Before knowing who I was up against on Eternal Glory, I was genuinely scared about looking stupid – particularly in front of my family. The first I knew about who I would be up against was when my seven fellow competitors also arrived at the airport to travel to Croatia.

It sounds silly from a grown woman, but the heightened nerves brought back those feelings from my first day at school.

Fortunately the worries subsided as soon as I met the brilliant mix of people who all turned out to be a good laugh throughout. Through sport we all found ourselves in the same place; not just geographically, but also in adjusting to life in retirement from professional competition.

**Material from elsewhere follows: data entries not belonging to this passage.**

* Li$_3$Cu$_4$CrO$_8$ (#12): r²SCAN+U net magnetic moment 0.00 μB/atom
* BaCuBSe$_3$ (#12): r²SCAN+rVV10 energy above hull 83 meV/atom, cohesive energy 4.35 eV/atom, density 5.13 g/cm³
* Rb4CeTb3S8 (R-3m): r²SCAN+rVV10 (remark: 4f levels left out) calculated band gap 0.66 eV
* SrCaO2 (I41/amd): r²SCAN hole mass (in the ab plane) 1.1 m_e, hole mass (along c) 4.3 m_e
* CrBON (Pmc21): r²SCAN shifted to the HSE06 gap refractive index at 589 nm (along a) 3.24, refractive index at 589 nm (along b) 2.79, refractive index at 589 nm (along c) 3.24
* Ba5Cu2S6 (Pbam): r²SCAN+rVV10 hole mass (along c) 1.7 m_e, hole mass (along a) 2.4 m_e, hole mass (along b) 5.2 m_e
* C$_{15}$H$_{17}$N$_3$O$_5$ (#4): r²SCAN+rVV10 nearest neighbours (C–H) 1.08 Å, nearest neighbours (N–N) 1.13 Å, nearest neighbours (C–O) 1.21 Å, nearest neighbours (C–C) 1.39 Å
* Gd(SO$_4$)Cl (#14): HSE06 calculated least direct gap 6.12 eV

DFT results

Formula	Symmetry	Case	Theory	Electron work function [eV]
Nb₂WCN₂	Amm2	(010)-oriented surface, 4.4 Å film	DFT (PBE)	4.1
At the PET-MAD-S 1.6+D3(BJ) (machine-learned potential) level, Cd4BeS5 in I-4m2 shows a B_0 of 68 GPa. According to PBEsol, BiTi2Sc2Sb in I4mm has a B_0 of 93 GPa. At the SevenNet-l3i5 (machine-learned potential) level, HMnOI in Cmc21 shows a B_0 of 26 GPa. At the r2SCAN+rVV10 level, CO2 in P42/mnm (at 4 GPa) shows a B_0 of 36 GPa. Experiment gives CO2 (I, Pa-3) at ambient pressure a bulk modulus of 6.1 GPa. According to r2SCAN, PdZrMg in P-62m has a B_0 of 109 GPa. According to PET-OMAD-S (machine-learned potential), Ru7In3 in C2/m has a B_0 of 211 GPa. According to r2SCAN+rVV10, AlB3N4 in Cm has a B_0 of 209 GPa. According to PET-OMat-S (machine-learned potential), Ca2TiS2Se2 in I4/mmm has a B_0 of 60 GPa. According to MACE-MPA-0 (machine-learned potential), SnGeSe4 in P-42c has a B_0 of 18 GPa. At the HSE06 level, Sr4Au3Sb in I4/mmm shows a B_0 of 38 GPa. At the vdW-DF level, CaH2S2 in P-3m1 shows a B_0 of 19 GPa. At the HSE06 level, CoIr2Zr in P4/mmm shows a B_0 of 266 GPa. At the PBEsol level, NaCdBr3 in R-3 shows a B_0 of 25 GPa. At the MACE-MPA-0 (machine-learned potential) level, CaPdP in P63/mmc shows a B_0 of 77 GPa. According to r2SCAN, NiCo4Ti in F-43m (remark: doubtful) has a B_0 of 193 GPa. According to PET-OMat-S (machine-learned potential), NiCs2IClBr2 in Pm (cell parameters taken from Cs2PtIClBr2) has a B_0 of 7 GPa. At the r2SCAN level, Pd3Si in Pm-3m shows a B_0 of 195 GPa. At the r2SCAN level, CdInCsCl6 in P312 shows a B_0 of 17 GPa. At the MACE-MPA-0 (machine-learned potential) level, MnV7 in I4/mmm shows a B_0 of 203 GPa. At the PBEsol level, AuAg2Sn4 in C2/m shows a B_0 of 76 GPa. At the PBEsol level, HfGe in Pnma shows a B_0 of 140 GPa. According to PET-OMat-S (machine-learned potential), CoCr3 in Pm-3n has a B_0 of 223 GPa. According to vdW-DF2, TiS2 in Pa-3 has a B_0 of 92 GPa. As measured, TiS2 (P-3m1) has a bulk modulus of 45.9 GPa (by x-ray diffraction under pressure). At the PET-MAD-S 1.6 (machine-learned potential) level, AuAgRb2H6 in I4/mmm shows a B_0 of 19 GPa. At the r2SCAN level, scheelite-type BaWO4 in I41/a (started as I41/a) shows a B_0 of 64 GPa. When it is measured, the bulk modulus is 57 GPa (scheelite, powder x-ray diffraction under pressure). At the PET-OMAD-S (machine-learned potential) level, La4SbP2Se in P2/m shows a B_0 of 70 GPa. According to PET-OMat-S (machine-learned potential), Mg4As2N in I4/mmm has a B_0 of 71 GPa. According to PET-OMAD-S (machine-learned potential), Cd15Pt in P-6m2 has a B_0 of 69 GPa. At the HISS level, MgBa5 in Cmmm shows a B_0 of 9 GPa. According to r2SCAN, YSbO4 in I41/amd has a B_0 of 134 GPa. According to PBEsol, Hf4ZrRh in P4/mmm has a B_0 of 125 GPa. According to vdW-DF-cx, Li2MgSiTe4 in I-42m has a B_0 of 30 GPa.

Computed values

CHGNet 0.3.0 (machine-learned potential) run on NaCl-type LaAs, -3.6% (001) biaxial strain (remark: without LO-TO splitting) finished: ω_max(Γ) = 114 cm-1
rev-vdW-DF2 run on Pb1 Se1 (space group Cmcm, #63) finished: a-axis lattice constant = 4.280 Å, b lattice parameter = 11.99 Å, c-axis lattice parameter = 4.474 Å, crystallographic density D_x = 8.279 g/cm^3, mean distance to the closest neighbouring atom = 2.847 Å [experimental value: Pb1 Se1 (Fm-3m): density 8.1 g/cm³ (300 K)]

Computed values

GGA-PBEsol run on Ba-Al-Sn compound Ba2Al3Sn in Pmm2, No. 25, at the lattice parameters of Ba2Ga3Sn finished: resistivity ρ at 300 K = 151 uOhm cm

DFT results

amorphous InGaZnO4 (cooled at 3 K/ps), O atom (bonded to 1 In, 1 Ga and 2 Zn; 2.76 Å from the defect) at an O vacancy (charge +2; the missing O was bonded to 1 In, 1 Ga and 2 Zn; nearest metals Zn at 2.1 Å, Zn at 2.3 Å, In at 2.5 Å, Zn at 3.0 Å and Ga at 3.1 Å); HSE06 on r²SCAN geometries (remark: such values missed their lab check; a learned potential made the glass; includes a lasting rearrangement of the glass); nuclear quadrupole coupling constant C_Q of ¹⁷O: -2.37 MHz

{"compound": "LaYAl2O6", "space_group": "No. 155", "method": "r2SCAN", "remark": "doubtful: it includes the strain energy of another functional's geometry", "ΔE_f [eV/atom]": -3.7}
Calculated properties

We ran r2SCAN+U on Fe2 O9 Sr3 Y1 in P-3m1, No. 164 and found that its shear modulus μ is 70.3 GPa, its modulus of elasticity in tension is 179 GPa, its Poisson's ratio ν is 0.28, its density is 5.33 g/cm3, its inverse volume compressibility is 132 GPa and its universal anisotropy index A^U is 0.15.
According to LAK on r²SCAN geometries, an O atom (bonded to 1 In and 3 Zn; 2.85 Å from the defect) at an O vacancy holding two H (charge 0; as two H on metals; the missing O was bonded to 1 In, 1 Ga and 1 Zn; nearest metals Zn at 2.1 Å, In at 2.1 Å, Zn at 2.7 Å, Ga at 3.0 Å and Ga at 3.1 Å) in melt-quenched amorphous InGaZnO4 (quench rate 3 K/ps) (remark: such values missed their lab check; a learned potential made the glass) has a C_Q(¹⁷O) of -1.83 MHz.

When the etch step (*O)2SiF2 + HF(g) + iPrOH(g) → (*O)SiF3 + *OH + CH3(CH(CH3)(OH))(g) (HF breaking the Si-O back bond, with iPrOH as the proton's relay; once the site has reacted with 1 HF) on amorphous SiO2 with a surface OH concentration of 4.1 × 10¹⁴ cm⁻² (at the Si that starts bonded to F at 1.57, F at 1.58, O at 1.60 and O at 1.61 Å, whose 1.61 Å bond breaks, 1.45 nm² cell) is calculated with transition-state theory on HSE06-D3(BJ)//r²SCAN+rVV10 with a ωB97M-V cluster correction (remark: r2SCAN+rVV10 missed its lab check on barriers; one patch of a glass that a learned potential made; one site of one small amorphous model; the products lie above the transition state; the surface is metastable, as it has a lower form), the common logarithm of the rate coefficient in s⁻¹ for crossing the barrier from the adsorbed state at 25 °C is 5.0, the common logarithm of the rate coefficient in s⁻¹ for crossing the barrier from the adsorbed state at 250 °C is 8.4 and the common logarithm of the rate coefficient in s⁻¹ for crossing the barrier from the adsorbed state at 600 °C is 10.3.

We ran r²SCAN+rVV10 on a vacuum-separated Hf0.5Zr0.5O2 (111) slab containing 6 cation layers and constructed from the monoclinic structure (space group P21/c) (Hf and Zr in alternate planes, bare) (remark: not checked against measurements) and found that its mean metal–ligand bond distance ⟨d⟩ in metal layer 1 numbered from the surface and averaged over the two faces is 2.107 Å, its mean metal–ligand bond distance ⟨d⟩ in metal layer 2 numbered from the surface and averaged over the two faces is 2.130 Å and its mean metal–ligand bond distance ⟨d⟩ in metal layer 3 numbered from the surface and averaged over the two faces is 2.133 Å.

Computed values

* Hf4CuZn (P4/mcc): PET-OMat-S (machine-learned potential) Hill shear modulus 27.72 GPa, polycrystalline Young's modulus (Hill) 76.50 GPa, C<sub>11</sub> 147.0 GPa, C<sub>12</sub> 74.59 GPa, C<sub>13</sub> 87.84 GPa, C<sub>33</sub> 165.3 GPa
* MgCd<sub>2</sub>STe<sub>2</sub> (P3m1): DFT (PBEsol) calculated maximum gap around the Fermi energy 0.444 eV, calculated gap between the highest occupied and lowest unoccupied levels 0.444 eV
* AgGa2Se4 (P-42m), Cu substituting for Ag, 1 in 4: r2SCAN+SOC DOS near E<sub>F</sub> (about ±0.4 eV) 0.430 states/eV per atom
* LiFeTi<sub>2</sub>O<sub>6</sub> (R3): hybrid DFT (HSE06) (remark: not the ground state) net magnetic moment μ 0.50 μB/atom
* Am<sub>4</sub>As<sub>3</sub>P (Pm-3m): DFT (PBEsol) theoretical density 10.62 g/cm³, average distance from each atom to its closest neighbor 2.884 angstrom, lattice parameter a 5.769 angstrom, mean interatomic distance between phosphorus and its 6 nearest neighbouring atoms 2.884 angstrom, mean interatomic distance between arsenic and its 6 nearest neighbouring atoms 2.884 angstrom
* NbCo<sub>4</sub>Ag (F-43m), H<sub>i</sub>[0] center, supercell size: 24 atoms: DFT (r2SCAN) DOS near E<sub>F</sub> (about ±0.4 eV) 0.871 states/eV per atom, spin polarization near the Fermi level -44.95 %, cell spin magnetic moment 22.66 Bohr magnetons, maximum atom-resolved spin moment 1.810 Bohr magnetons
* Ti<sub>3</sub>W<sub>2</sub>Zn(110) (P4/mmm), d<sub>slab</sub> = 4.5 Å: WC work function 3.97 eV
* Ti<sub>5</sub>Nb<sub>5</sub>Si<sub>6</sub> (Cm), Va<sub>Si</sub>[0] center (site 1 of 4), 48 atoms per supercell, pure elements as reference: hybrid DFT (HSE06) (remark: doubtful: it includes the strain energy of another functional's geometry) formation enthalpy 4.13 eV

## SbNH₂Cl₈ in #5
r2SCAN+D4 results
magnetic moment per atom: 0.00 μ_B/atom

## CaCu₂AlSe₄ in #121
DFT (PBE) results
ρ_calc: 4.42 g/cc
energy above the convex hull of competing phases: 95 meV/atom
cohesive energy per atom: 3.62 eV per atom
DOS(E_F): 0.84 per eV per atom

## barium fluoride in #129
r2SCAN meta-GGA results
enthalpy of formation: -4.13 eV per atom
expt.: BaF2 (fluorite type, Fm-3m): formation enthalpy -287 kcal/mol (298 K)

## Ge₃Te₂Se in #156
DFT (PBE) results
enthalpy of formation: -0.13 eV per atom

Calculated properties

Q: What does rev-vdW-DF2 give for WMoSe2Te2 (Pm)?
A: The theoretical min. direct gap is 1.139 eV.

Task: estimate the HSE06@PBE result for orthorhombic AgLiS (100) (Cmcm) (4.5 Å film).
Answer: theoretical min. direct gap 3.538 eV

Q: What does PBEsol give for anticotunnite sodium sulfide (001) (8.3 Å film)?
A: The theoretical min. direct gap is 1.893 eV.

Q: What does HSE06 give for the (0001) facet of quartz (silica) (P3_221) (9.2 Å film)?
A: The theoretical min. direct gap is 5.283 eV.
Experimentally, bulk SiO2 (P42/mnm) has an optical gap of 8.75 eV (single crystal, 290 K, optical absorption threshold).

Q: What does PBEsol give for rhombohedral InBP2 (11-20) (R3m) (7.2 Å film)?
A: The theoretical min. direct gap is 0.716 eV.

Task: estimate the BLYP+D3(BJ) result for a (110) film of InP (about 12 Å thick, with As for the outermost P).
Answer: theoretical min. direct gap 1.137 eV

Q: What does HSEsol give for cotunnite-type barium hydride?
A: The theoretical min. direct gap is 4.249 eV.

Q: What does PBE+D3(BJ) give for CuPt-ordered InP0.5As0.5 (11-20) (R3m) (6.3 Å film)?
A: The theoretical min. direct gap is 0.836 eV.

Calculated properties

| Crystal | Space group | Functional | Remark | Mixing energy relative to Ge2Bi2Te5 and Ge2Sb2Te5 in the Cm structure [meV per atom] |
|---|---|---|---|---|
| monoclinic Ge2BiSbTe5 | No. 8 | PBE+SOC | doubtful: it includes the strain energy of another functional's geometry | 1.017 |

K2HgGeSe4 in I-42m | r²SCAN+rVV10 | density: 5.12 g/cm3 | ΔE vs. competing phases: -15 meV per atom | atomisation energy per atom: 3.02 eV atom⁻¹
RhPd3ZnIn3 in Fd-3m | r²SCAN+rVV10 | density: 10.67 g/cm3 | atomisation energy per atom: 4.14 eV atom⁻¹ | density of states at the Fermi energy: 0.403 per eV per atom
CdZn14Al in P-6m2 | r²SCAN+rVV10 | density: 7.34 g/cm3 | ΔE vs. competing phases: 38 meV per atom | atomisation energy per atom: 1.75 eV atom⁻¹ | density of states at the Fermi energy: 0.15 per eV per atom
AlAuS2 in P6_3/mmc | r²SCAN | density: 6.17 g/cm3 | atomisation energy per atom: 4.09 eV atom⁻¹
AlBa2NaO4 in P2_13 | r²SCAN | density: 4.68 g/cm3 | atomisation energy per atom: 5.27 eV atom⁻¹
rhombohedral yttrium oxide fluoride | r²SCAN | density: 5.23 g/cm3 | ΔE vs. competing phases: -28 meV per atom | atomisation energy per atom: 6.82 eV atom⁻¹ [observed: density 5.23 g/cm³ (rhombohedral, powder, X-ray density, X-ray diffraction)]
ZnSiP2 in P-4m2 | r²SCAN | density: 3.42 g/cm3 | ΔE vs. competing phases: 48 meV per atom | atomisation energy per atom: 3.59 eV atom⁻¹ [observed: ZnSiP2 (I-42d): density 3.39 g/cm³ (X-ray)]
Hf3Lu4S12 in P-3 | r²SCAN+D4 | density: 6.05 g/cm3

[HISS] Zn2TaN3 in Cmc21, (100) surface, 4.9 Å film: calculated band gap = 3.7 eV; vs experiment: Zn2TaN3 (alloy, P63mc): band gap 2.4 eV (film, UV-Vis absorption)
[hybrid DFT (HSE06)] (001)-oriented CrGe2 surface in #62, 8.2 Å film: calculated band gap = 0.0 eV
[r2SCAN+rVV10] CoGeTe in Pbca, (001) surface, 16.5 Å film: calculated band gap = 0.3 eV; vs experiment: bulk CoGeTe (orthorhombic, Pbca): band gap 0.6 eV (approximate)
[DFT (r2SCAN)] (110)-oriented C54-titanium disilicide surface, 6.2 Å film: calculated band gap = 0.0 eV; vs experiment: bulk TiSi2 (face-centred orthorhombic, Fddd): band gap 0 eV (a metal, no gap)
[hybrid DFT (HSE06)] MgGeN2 in I-42d, (110) surface, 5.0 Å film: calculated band gap = 2.7 eV; vs experiment: MgGeN2 (Pna21): band gap 4.28 eV (film, optical transmittance)
[hybrid DFT (HSE06)] MgHfZrPd in P4mm, (110) surface, 9.2 Å film: calculated band gap = 0.0 eV
[hybrid DFT (HSE06)] (101)-oriented Ti4RhPd surface in #123, 11.6 Å film: calculated band gap = 0.0 eV
[hybrid DFT (HSE06)] Zr2PtSi2 in P4/mbm, (100) surface, 6.3 Å film: calculated band gap = 0.3 eV
[HSE12] (100)-oriented Al3PAs2 surface in #36, 11.9 Å film: calculated band gap = 2.6 eV
[HSEsol] ScSi2TaO8 in #119: calculated band gap = 5.3 eV
[hybrid DFT (HSE06)] Cs3SO4F in P-43m: calculated band gap = 6.2 eV
[r2SCAN+rVV10] Si2Se in #11 (remark: doubtful: the gap is so narrow that the bands may be crossed or inverted): calculated band gap = 0.0 eV
[HSE12s+SOC] ZrMo4, (100) film, about 7 Å thick ({210} on the underlying cubic axes), with W for the outermost Mo: calculated band gap = 0.0 eV
[DFT (r2SCAN)] MgNb2Ir2 in #127: calculated band gap = 0.0 eV
[hybrid DFT (HSE06)] InBiS2 in Cm: calculated band gap = 1.0 eV
[vdW-DF] In2AlGa2P3S3 in #25: calculated band gap = 0.9 eV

Calculated properties

- Nb2TiMoN4 (P-3m1), 1 + 1 superlattice: PBEsol formation energy per atom -1.4 eV atom⁻¹
- MnFeNi (No. 107): MEAM (force field) (remark: not the ground state) volume per atom 12 A^3/atom
- TiNbCu2Al4 (P-4m2): PBE density of electronic states g(E) within roughly 0.4 eV on either side of the Fermi level 0.763 states/eV per atom
- Ni₂SeS (No. 160), periodic 1/1 multilayer: r²SCAN density of electronic states g(E) within roughly 0.4 eV on either side of the Fermi level 0.525 states/eV per atom
- AlInN₂ (No. 8): PBE lattice parameter along the a axis 12.23 Å, unit-cell edge length b 3.334 Å, cell length c 5.827 Å, volumetric mass density 5.362 g/cm3, ⟨dNN⟩ 1.974 Å, lattice angle β of the conventional cell 117.7 °
- MoSTe, isolated sheet, 180°-twisted bilayer, S-on-Te stacking: PBE+D3(BJ) bilayer binding energy 0.384 J/m2
- TaSnC₂ (No. 156), periodic 4/4 multilayer: WC (remark: doubtful: it includes the strain energy of another functional's geometry) formation energy per atom 0.4 eV atom⁻¹
- germanium monoselenide, isolated sheet, bilayer, 0° twist, Ge atop Se: HSE06@PBE (remark: doubtful) electron affinity 4.0 eV
- Ti4Ta2AlCrC4 (P-6m2), 1 + 1 superlattice: WC density of electronic states g(E) within roughly 0.4 eV on either side of the Fermi level 0.453 states/eV per atom, spin polarization around the Fermi energy 3.46 %, largest single-site spin moment (m_max) 2.576 Bohr magnetons
- Cd2ZnHgSe2Te2 (Pc), 2 + 2 superlattice: RPBE+D3 (remark: doubtful: the gap is so narrow that the bands may be inverted) conduction-band effective mass 0.03 m_e
- TiNbTa₂Si₈ (No. 21), periodic 1/1 multilayer: r²SCAN formation energy per atom -0.5 eV atom⁻¹
- InGaSeTe, isolated sheet, bilayer, 0° twist, Te atop In: HSEsol (remark: doubtful) electron affinity 4.5 eV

Computed values

| Crystal | Symmetry | System | Theory | Remark | Result | expt. |
|---|---|---|---|---|---|---|
| TaNbP2 | Pc | - | DFT-r2SCAN | - | energy of formation -1.07 eV/atom | - |
| HfPtAl | P6̄2m | Ag-on-Pt substitution (AgPt) (next to 3 Al and 6 Hf), 1 out of 9 | DFT (LDA) | doubtful: it includes the strain energy of another functional's geometry | substitution energy 2.40 eV | - |
| NbSe2 | P63/mmc | Mn substituting for Nb (site 2 of 2), 1 in 12 | rev-vdW-DF2 | - | lattice constant a 3.436 Å; lattice constant c 25.01 Å; mean distance from the doped site to its 6 nearest neighbours 2.482 Å; change in volume per atom -0.609 % | - |
| ScInGaN₃ | C2/m | Sn-on-Ga substitution (SnGa) (site 1 of 2), 1 out of 4 | DFT (LDA) | doubtful: it includes the strain energy of another functional's geometry | substitution energy 1.69 eV | - |
| (101) Pd₅Cu₄ surface | I4/mmm | 6.7 Å thin film | DFT-HSE06 | - | calculated band gap 0.00 eV | - |
| hexagonal close-packed Sn | - | - | DFT-PBEsol | - | volume 26.1 Å³/atom | Sn (I41/amd): volume 27.05 Å³/atom (diffraction) |
| HfTi₃C₂ | P3̄m1 | - | DFT-PBEsol | - | energy of formation -0.66 eV/atom | - |
| CaScBi₂ | R3̄m | - | DFT-PBEsol | - | lowest optical phonon at the zone centre (negative if imaginary) 74.81 cm⁻¹ | - |
| PtPd3Te2Se6 | P1 | - | PET-MAD-S 1.6 (machine-learned potential) | doubtful: it includes the strain energy of another functional's geometry | energy of mixing from PtPd3Te8 and PtPd3Se8 in the C2/m structure -0.128 meV/atom | - |
| Mg₁₄ZnGa | P6̄m2 | - | DFT-HSE06 | - | density of states within about 0.4 eV of the Fermi level 0.319 states/eV per atom | - |
| Cd₃SnS₄ | P4/mmm | neutral Sn-on-Cd antisite defect (SnCd) (site 2 of 2), vs. pure elements, 32 atoms/cell | OFR2 | doubtful: it includes the strain energy of another functional's geometry | defect formation energy 0.53 eV | - |
| SrCO3 | Ama2 | (110) surface, 5.4 Å film | r²SCAN+D4 | - | ionization energy 5.97 eV | - |
| Zr4ZnC2Bi | P-6m2 | neutral C vacancy, 32-atom cell | HSEsol | - | density of states within about 0.4 eV of the Fermi level 0.439 states/eV per atom | - |
| BaAl2Te4 | P4/nbm | (100) surface, 8.4 Å film | BLYP+D3 | - | electron affinity 2.76 eV | - |
| (100) Pd₃Au₂AgSn₆ surface | C2/m | 19.8 Å thin film | DFT-HSE06 | - | work function 4.41 eV | - |
| (100) Co₃Pt₄Ni surface | I4/mmm | 3.8 Å thin film | DFT-HSE06 | - | density of states within about 0.2 eV of the Fermi level 0.265 states/eV per atom; spin polarisation near the Fermi level -39.82 %; largest spin moment on one atom 2.566 μB | - |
{"compound": "Cs3RuBr7", "space_group": "P4/mbm", "method": "r2SCAN+rVV10", "mean Bader basin volume V_Bader of Cs [Å³]": 39.4, "mean Bader basin volume V_Bader of Ru [Å³]": 13.9, "mean Bader basin volume V_Bader of Br [Å³]": 38.2}
{"compound": "NaLa2C3O9F", "space_group": "No. 187", "method": "r2SCAN", "mean Bader basin volume V_Bader of Na [Å³]": 8.0, "mean Bader basin volume V_Bader of La [Å³]": 17.4, "mean Bader basin volume V_Bader of C [Å³]": 3.2, "mean Bader basin volume V_Bader of O [Å³]": 14.1, "mean Bader basin volume V_Bader of F [Å³]": 14.8}
{"compound": "C4H8Cl4NOP", "space_group": "No. 14", "method": "r2SCAN+rVV10", "mean Bader basin volume V_Bader of C [Å³]": 8.0, "mean Bader basin volume V_Bader of H [Å³]": 6.0, "mean Bader basin volume V_Bader of P [Å³]": 4.5, "mean Bader basin volume V_Bader of O [Å³]": 18.5, "mean Bader basin volume V_Bader of N [Å³]": 11.4, "mean Bader basin volume V_Bader of Cl [Å³]": 29.2}
{"compound": "ordered Hg0.5Zn0.5Te", "space_group": "No. 26", "method": "r2SCAN+rVV10", "mean Bader basin volume V_Bader of Hg [Å³]": 29.1, "mean Bader basin volume V_Bader of Zn [Å³]": 17.1, "mean Bader basin volume V_Bader of Te [Å³]": 39.3}
{"compound": "Ga3V4Nb2C3", "space_group": "No. 15", "method": "r2SCAN", "mean Bader basin volume V_Bader of Nb [Å³]": 13.5, "mean Bader basin volume V_Bader of V [Å³]": 9.4, "mean Bader basin volume V_Bader of Ga [Å³]": 17.9, "mean Bader basin volume V_Bader of C [Å³]": 10.7}
{"compound": "ZnMn2C", "space_group": "No. 194", "method": "r2SCAN", "mean Bader basin volume V_Bader of Mn [Å³]": 10.3, "mean Bader basin volume V_Bader of Zn [Å³]": 15.8, "mean Bader basin volume V_Bader of C [Å³]": 9.4}
{"compound": "double perovskite TaInBa2O6", "method": "r2SCAN", "mean Bader basin volume V_Bader of Ba [Å³]": 22.0, "mean Bader basin volume V_Bader of In [Å³]": 11.1, "mean Bader basin volume V_Bader of Ta [Å³]": 8.8, "mean Bader basin volume V_Bader of O [Å³]": 13.2}
{"compound": "Bi2Ru2O7", "space_group": "Fd-3m", "method": "r2SCAN", "mean Bader basin volume V_Bader of Bi [Å³]": 16.6, "mean Bader basin volume V_Bader of Ru [Å³]": 11.1, "mean Bader basin volume V_Bader of O [Å³]": 11.8}
{"compound": "Ta3MnS6", "space_group": "No. 182", "method": "r2SCAN", "mean Bader basin volume V_Bader of Mn [Å³]": 11.0, "mean Bader basin volume V_Bader of Ta [Å³]": 13.1, "mean Bader basin volume V_Bader of S [Å³]": 22.2}
{"compound": "Cr2MnTeO8", "space_group": "No. 65", "method": "r2SCAN+U", "mean Bader basin volume V_Bader of Mn [Å³]": 6.9, "mean Bader basin volume V_Bader of Cr [Å³]": 7.5, "mean Bader basin volume V_Bader of Te [Å³]": 8.5, "mean Bader basin volume V_Bader of O [Å³]": 11.4}
{"compound": "Al3W2Ti4C3", "space_group": "No. 15", "method": "r2SCAN", "mean Bader basin volume V_Bader of Ti [Å³]": 9.7, "mean Bader basin volume V_Bader of W [Å³]": 18.4, "mean Bader basin volume V_Bader of Al [Å³]": 17.4, "mean Bader basin volume V_Bader of C [Å³]": 11.0}
{"compound": "GaIrFeV", "space_group": "No. 216", "method": "r2SCAN", "mean Bader basin volume V_Bader of V [Å³]": 9.4, "mean Bader basin volume V_Bader of Fe [Å³]": 11.8, "mean Bader basin volume V_Bader of Ir [Å³]": 20.0, "mean Bader basin volume V_Bader of Ga [Å³]": 11.5}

Simulation summary

According to r²SCAN, LaMgGa [P-62m] (remark: metallic, and in good metals electrons carry most of the heat) has a bulk-to-shear modulus ratio of 1.43, a longitudinal elastic wave velocity (vl) of 4.51 km s⁻¹, a transverse acoustic velocity of 2.72 km s⁻¹, a mean acoustic wave velocity of 3.01 km s⁻¹, a TD of 304 K and a lower limit of lattice thermal conductivity of 0.64 W/(m K).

My competitive spirit was a primary driver for my agreeing to the show, but I was also interested in the range of activities involved as well as being on a level-playing field with athletes from a range of sports including men – particularly the ‘man-beast’ that is James Cracknell (in this context, that’s a compliment)!  Being the girl in the Badminton mixed doubles I always felt viewed as the weak one, but I wanted to prove people wrong. Being so competitive I wanted to show that girls can do it.

My school definitely helped me channel my competitive streak along a positive path, eventually leading to my Olympic dream. It was an ultra competitive girls’ school where across the whole curriculum, including sport, we were taught that women could take on the world.

In practice - as I’m sure all teachers will know - this isn’t always so easy. School girls can be horrible with their cutting personal remarks but I believe that sport and physical education can help address these issues. I wasn’t immune from being on the receiving end of nasty comments from my peers, but my teachers would make us talk our issues through together. My teachers taught a valuable lesson in highlighting the importance of face-to-face communication in resolving conflict.

The scary thing these days is that it is all too easy for students to hide behind a screen. But sport and physical activity can encourage young people out from behind their computers to enjoy time face-to- face and through it build the confidence to resolve conflicts that arise.

Maybe it was my competitive spirit that sometimes caused the problem with my peers, but I feel strongly that competitiveness should be seen and celebrated by teachers, as any other attribute.

It’s also important to see the different guises of competitiveness being embraced by teachers. Students like me with a clear and open competitive personality are easy to spot and any carrot dangled in front of them will be snapped up!  But for others, whose competitive streak is more hidden, it’s important to find what motives and inspires them. I believe everyone has a competitive streak, it’s just that different people present it and respond in different ways – as seen by the range of athletes and their varying approaches taken on Eternal Glory.